On 01/12/2025 18:35, Peter Xu wrote:
On Mon, Dec 01, 2025 at 04:48:22PM +0000, Nikita Kalyazin wrote:
I believe I found the precise point where we convinced ourselves that minor
support was sufficient: [1]. If at this moment we don't find that reasoning
valid anymore, then indeed implementing missing is the only option.
[1] https://lore.kernel.org/kvm/[email protected]
Now after I re-read the discussion, I may have made a wrong statement
there, sorry. I could have got slightly confused on when the write()
syscall can be involved.
I agree if you want to get an event when cache missed with the current uffd
definitions and when pre-population is forbidden, then MISSING trap is
required. That is, with/without the need of UFFDIO_COPY being available.
Do I understand it right that UFFDIO_COPY is not allowed in your case, but
only write()?
No, UFFDIO_COPY would work perfectly fine. We will still use write()
whenever we resolve stage-2 faults as they aren't visible to UFFD. When
a userfault occurs at an offset that already has a page in the cache, we
will have to keep using UFFDIO_CONTINUE so it looks like both will be
required:
- user mapping major fault -> UFFDIO_COPY (fills the cache and sets up
userspace PT)
- user mapping minor fault -> UFFDIO_CONTINUE (only sets up userspace PT)
- stage-2 fault -> write() (only fills the cache)
One way that might work this around, is introducing a new UFFD_FEATURE bit
allowing the MINOR registration to trap all pgtable faults, which will
change the MINOR fault semantics.
This would equally work for us.
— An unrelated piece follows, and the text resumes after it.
When NiAs/InAs (100) is calculated with r2SCAN meta-GGA, the interfacial energy per unit area (γ_int) is 0.928 J/m².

I suppose this MINOR+MAJOR semantics
would be more intrusive from the API point of view though.
That'll need some further thoughts, meanwhile we may also want to make sure
the old shmem/hugetlbfs semantics are kept (e.g. they should fail MINOR
registers if the new feature bit is enabled in the ctx somehow; or support
them properly in the codebase).
Thanks,
--
Peter Xu